# Your task
Under no circumstances alter the records; copy each one exactly.

Stored dataset items
======

Simulation summary

Formula	Symmetry	System	measured	Theory	Remark	Result
Tl2PbSnI6	P4/mmm	-	-	r2SCAN+rVV10	-	heat of formation -0.7 eV per atom
Cd4Mg2S3Se3	P3m1	-	-	GGA-PBEsol	-	calculated density 4.489 g/cm^3; mean distance to the closest neighbouring atom 2.534 angstrom; lattice parameter along the a axis 4.176 angstrom; unit cell dimension c 20.37 angstrom; ⟨dNN⟩ (Mg site, 4-fold coordination) 2.538 angstrom
LiC	Immm	+4.5% biaxial strain in the (001) plane, other dimensions held	unstrained LiC (Immm): highest zone-centre phonon = 1872 cm⁻¹ (powder, Raman at room temperature)	MACE-MPA-0 (machine-learned potential)	without LO-TO splitting	highest-frequency Γ mode without LO–TO splitting 1766 cm⁻¹
WZ AlAs	-	-	AlAs (zincblende, F-43m): smallest direct gap = 2.95 eV (300 K)	HSE	-	theoretical smallest valence-to-conduction band gap at the same k-point 2.393 eV
Pb2Cd2SnTe5	R3m	+1.5% biaxial strain in the (0001) plane, other dimensions held	-	PET-OMat-S (machine-learned potential)	-	E_strained − E_unstrained 3.416 meV atom⁻¹; mean in-plane normal stress in the tension-positive convention 1.052 GPa
LaScTa2O8	P2	-	-	r²SCAN	-	theoretical smallest valence-to-conduction band gap at the same k-point 4.573 eV
IrAl3	Pm-3m	-	-	r2SCAN+rVV10	-	density of states N(E) averaged over approximately EF ± 0.2 eV 0.249 states/eV per atom; average Fermi velocity 9.888 10⁵ m/s; G_Hill 76.03 GPa; Young's modulus E in the Hill approximation 199.2 GPa; Poisson's ratio νH in the Hill approximation 0.310; polycrystalline longitudinal sound velocity 5.865 km s⁻¹
VZr2CN2	Immm	-	-	GGA-PBE	-	volume 11 A^3/atom
HfNbTi2O8	P422	-	-	SevenNet-0 (machine-learned potential)	doubtful: the cells may differ in a second way, such as a distortion that only some of them made, so their differences needn't come from the stated change	volume 10 A^3/atom
wurtzite AlN	P63mc	+3% biaxial strain in the (0001) plane, other dimensions held	unstrained AlN (P63mc): electronic permittivity = 4.6	GGA-PBEsol	-	mean high-frequency relative permittivity 4.692
Cs2Cu2Cl3Br3	Cm	-0.8% uniaxial strain along [010]	-	GGA-PBEsol	doubtful	magnetic moment 0.2 μB per atom
Hf5Ni9As7	Amm2	-	-	GGA-PBE	-	lattice parameter along the a axis 3.832 angstrom; lattice constant b 25.35 angstrom; unit cell dimension c 6.351 angstrom
NbWS2Te2	P3m1	+1% uniaxial strain along [1-100]	-	r²SCAN	-	density of states N(E) averaged over approximately EF ± 0.2 eV 0.608 states/eV per atom
GeSn2	P-3m1	at 3 GPa	-	r²SCAN	-	theoretical energy gap 0.0 eV
Sn2Ge2SeTe3	Cm	-0.75% uniaxial strain along [001]	-	HSE06@PBE	-	theoretical smallest valence-to-conduction band gap at the same k-point 0.704 eV
CuPt-type InGaP2	-	+1.5% biaxial strain in the (0001) plane	-	GGA-PBE	-	lattice parameter along the a axis 4.114 angstrom; unit cell dimension c 19.79 angstrom; calculated density 4.234 g/cm^3; mean distance to the closest neighbouring atom 2.447 angstrom; smallest first-neighbour distance of indium 2.545 angstrom; distance from In to its farthest first-shell neighbor 2.579 angstrom
Ga4AsPN2	P-42m	-	-	PET-OMAD-S (machine-learned potential)	-	heat of formation -0.2 eV per atom
In3B2N5	R3m	-	-	GGA-PBE	-	theoretical smallest valence-to-conduction band gap at the same k-point 0.408 eV
antifluorite Mg2Ge	-	at 0.5 GPa	Mg2Ge (Fm-3m) at ambient pressure: electron mass = 0.18 m_e	r²SCAN	-	electron effective mass 0.24 m_e
K2SbNbO6	Fm-3m	-	-	GGA-PBEsol	-	G_Hill 120.0 GPa; Young's modulus E in the Hill approximation 294.3 GPa; elastic tensor component C11 395.5 GPa; elastic tensor component C12 70.92 GPa; elastic tensor component C44 97.90 GPa; Poisson's ratio νH in the Hill approximation 0.226
K2WCl6	Fm-3m	-	-	GGA-PBEsol	-	density of states N(E) averaged over approximately EF ± 0.2 eV 1.060 states/eV per atom
PbGeO2	-	2D sheet	-	GGA-PBE	-	electron effective mass 0.75 m_e
Sc3GaO6	R3	+1.5% biaxial strain in the (11-20) plane	-	PET-MAD-S 1.6 (machine-learned potential)	-	E_strained − E_unstrained 4.475 meV atom⁻¹; mean in-plane normal stress in the tension-positive convention 4.189 GPa
hexagonal diamond Si	P63/mmc	+1.5% biaxial strain in the (0001) plane	unstrained Si (4-layer polytype, P63/mmc): highest zone-centre phonon = 516 cm⁻¹ (powder, Raman at room temperature)	optB86b-vdW	without LO-TO splitting	highest-frequency Γ mode without LO–TO splitting 494 cm⁻¹
alpha2-Ti3Ga	-	-	-	WC	doubtful	density of states N(E) averaged over approximately EF ± 0.2 eV 0.775 states/eV per atom
InGa2PAs2	P3m1	-	-	r²SCAN	-	G_Hill 40.92 GPa; Young's modulus E in the Hill approximation 102.6 GPa; elastic tensor component C11 127.7 GPa; elastic tensor component C12 40.75 GPa; elastic tensor component C13 34.98 GPa
δ2-MoN	-	-	MoN (hexagonal): density = 9.18 g/cm³ (theoretical (full) density)	GGA-PBE	-	lattice parameter along the a axis 2.862 angstrom; unit cell dimension c 5.685 angstrom; calculated density 9.057 g/cm^3; mean distance to the closest neighbouring atom 2.179 angstrom; smallest first-neighbour distance of molybdenum 2.179 angstrom; distance from Mo to its farthest first-shell neighbor 2.179 angstrom
HfSiO4	Cmmm	-	HfSiO4 (amorphous): static permittivity = 15	GGA-PBE	-	low-frequency dielectric constant 25
rocksalt VC	-	-	-	SCAN	-	density of states N(E) averaged over approximately EF ± 0.2 eV 0.535 states/eV per atom; average Fermi velocity 4.916 10⁵ m/s
CoPd3Ge2	Amm2	-	-	r²SCAN	-	volume 15 A^3/atom
body-centered cubic Nb	-	-	-	PBE+SOC	-	density of states N(E) averaged over approximately EF ± 0.2 eV 1.539 states/eV per atom; average Fermi velocity 5.501 10⁵ m/s
MoRu2Al	Fm-3m	at 9 GPa	-	r2SCAN+rVV10	-	volume 14 A^3/atom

======

# Answer to this problem
Simulation summary

Formula	Symmetry	System	measured	Theory	Remark	Result
Tl2PbSnI6	P4/mmm	-	-	r2SCAN+rVV10	-	heat of formation -0.7 eV per atom
Cd4Mg2S3Se3	P3m1	-	-	GGA-PBEsol	-	calculated density 4.489 g/cm^3; mean distance to the closest neighbouring atom 2.534 angstrom; lattice parameter along the a axis 4.176 angstrom; unit cell dimension c 20.37 angstrom; ⟨dNN⟩ (Mg site, 4-fold coordination) 2.538 angstrom
LiC	Immm	+4.5% biaxial strain in the (001) plane, other dimensions held	unstrained LiC (Immm): highest zone-centre phonon = 1872 cm⁻¹ (powder, Raman at room temperature)	MACE-MPA-0 (machine-learned potential)	without LO-TO splitting	highest-frequency Γ mode without LO–TO splitting 1766 cm⁻¹
WZ AlAs	-	-	AlAs (zincblende, F-43m): smallest direct gap = 2.95 eV (300 K)	HSE	-	theoretical smallest valence-to-conduction band gap at the same k-point 2.393 eV
Pb2Cd2SnTe5	R3m	+1.5% biaxial strain in the (0001) plane, other dimensions held	-	PET-OMat-S (machine-learned potential)	-	E_strained − E_unstrained 3.416 meV atom⁻¹; mean in-plane normal stress in the tension-positive convention 1.052 GPa
LaScTa2O8	P2	-	-	r²SCAN	-	theoretical smallest valence-to-conduction band gap at the same k-point 4.573 eV
IrAl3	Pm-3m	-	-	r2SCAN+rVV10	-	density of states N(E) averaged over approximately EF ± 0.2 eV 0.249 states/eV per atom; average Fermi velocity 9.888 10⁵ m/s; G_Hill 76.03 GPa; Young's modulus E in the Hill approximation 199.2 GPa; Poisson's ratio νH in the Hill approximation 0.310; polycrystalline longitudinal sound velocity 5.865 km s⁻¹
VZr2CN2	Immm	-	-	GGA-PBE	-	volume 11 A^3/atom
HfNbTi2O8	P422	-	-	SevenNet-0 (machine-learned potential)	doubtful: the cells may differ in a second way, such as a distortion that only some of them made, so their differences needn't come from the stated change	volume 10 A^3/atom
wurtzite AlN	P63mc	+3% biaxial strain in the (0001) plane, other dimensions held	unstrained AlN (P63mc): electronic permittivity = 4.6	GGA-PBEsol	-	mean high-frequency relative permittivity 4.692
Cs2Cu2Cl3Br3	Cm	-0.8% uniaxial strain along [010]	-	GGA-PBEsol	doubtful	magnetic moment 0.2 μB per atom
Hf5Ni9As7	Amm2	-	-	GGA-PBE	-	lattice parameter along the a axis 3.832 angstrom; lattice constant b 25.35 angstrom; unit cell dimension c 6.351 angstrom
NbWS2Te2	P3m1	+1% uniaxial strain along [1-100]	-	r²SCAN	-	density of states N(E) averaged over approximately EF ± 0.2 eV 0.608 states/eV per atom
GeSn2	P-3m1	at 3 GPa	-	r²SCAN	-	theoretical energy gap 0.0 eV
Sn2Ge2SeTe3	Cm	-0.75% uniaxial strain along [001]	-	HSE06@PBE	-	theoretical smallest valence-to-conduction band gap at the same k-point 0.704 eV
CuPt-type InGaP2	-	+1.5% biaxial strain in the (0001) plane	-	GGA-PBE	-	lattice parameter along the a axis 4.114 angstrom; unit cell dimension c 19.79 angstrom; calculated density 4.234 g/cm^3; mean distance to the closest neighbouring atom 2.447 angstrom; smallest first-neighbour distance of indium 2.545 angstrom; distance from In to its farthest first-shell neighbor 2.579 angstrom
Ga4AsPN2	P-42m	-	-	PET-OMAD-S (machine-learned potential)	-	heat of formation -0.2 eV per atom
In3B2N5	R3m	-	-	GGA-PBE	-	theoretical smallest valence-to-conduction band gap at the same k-point 0.408 eV
antifluorite Mg2Ge	-	at 0.5 GPa	Mg2Ge (Fm-3m) at ambient pressure: electron mass = 0.18 m_e	r²SCAN	-	electron effective mass 0.24 m_e
K2SbNbO6	Fm-3m	-	-	GGA-PBEsol	-	G_Hill 120.0 GPa; Young's modulus E in the Hill approximation 294.3 GPa; elastic tensor component C11 395.5 GPa; elastic tensor component C12 70.92 GPa; elastic tensor component C44 97.90 GPa; Poisson's ratio νH in the Hill approximation 0.226
K2WCl6	Fm-3m	-	-	GGA-PBEsol	-	density of states N(E) averaged over approximately EF ± 0.2 eV 1.060 states/eV per atom
PbGeO2	-	2D sheet	-	GGA-PBE	-	electron effective mass 0.75 m_e
Sc3GaO6	R3	+1.5% biaxial strain in the (11-20) plane	-	PET-MAD-S 1.6 (machine-learned potential)	-	E_strained − E_unstrained 4.475 meV atom⁻¹; mean in-plane normal stress in the tension-positive convention 4.189 GPa
hexagonal diamond Si	P63/mmc	+1.5% biaxial strain in the (0001) plane	unstrained Si (4-layer polytype, P63/mmc): highest zone-centre phonon = 516 cm⁻¹ (powder, Raman at room temperature)	optB86b-vdW	without LO-TO splitting	highest-frequency Γ mode without LO–TO splitting 494 cm⁻¹
alpha2-Ti3Ga	-	-	-	WC	doubtful	density of states N(E) averaged over approximately EF ± 0.2 eV 0.775 states/eV per atom
InGa2PAs2	P3m1	-	-	r²SCAN	-	G_Hill 40.92 GPa; Young's modulus E in the Hill approximation 102.6 GPa; elastic tensor component C11 127.7 GPa; elastic tensor component C12 40.75 GPa; elastic tensor component C13 34.98 GPa
δ2-MoN	-	-	MoN (hexagonal): density = 9.18 g/cm³ (theoretical (full) density)	GGA-PBE	-	lattice parameter along the a axis 2.862 angstrom; unit cell dimension c 5.685 angstrom; calculated density 9.057 g/cm^3; mean distance to the closest neighbouring atom 2.179 angstrom; smallest first-neighbour distance of molybdenum 2.179 angstrom; distance from Mo to its farthest first-shell neighbor 2.179 angstrom
HfSiO4	Cmmm	-	HfSiO4 (amorphous): static permittivity = 15	GGA-PBE	-	low-frequency dielectric constant 25
rocksalt VC	-	-	-	SCAN	-	density of states N(E) averaged over approximately EF ± 0.2 eV 0.535 states/eV per atom; average Fermi velocity 4.916 10⁵ m/s
CoPd3Ge2	Amm2	-	-	r²SCAN	-	volume 15 A^3/atom
body-centered cubic Nb	-	-	-	PBE+SOC	-	density of states N(E) averaged over approximately EF ± 0.2 eV 1.539 states/eV per atom; average Fermi velocity 5.501 10⁵ m/s
MoRu2Al	Fm-3m	at 9 GPa	-	r2SCAN+rVV10	-	volume 14 A^3/atom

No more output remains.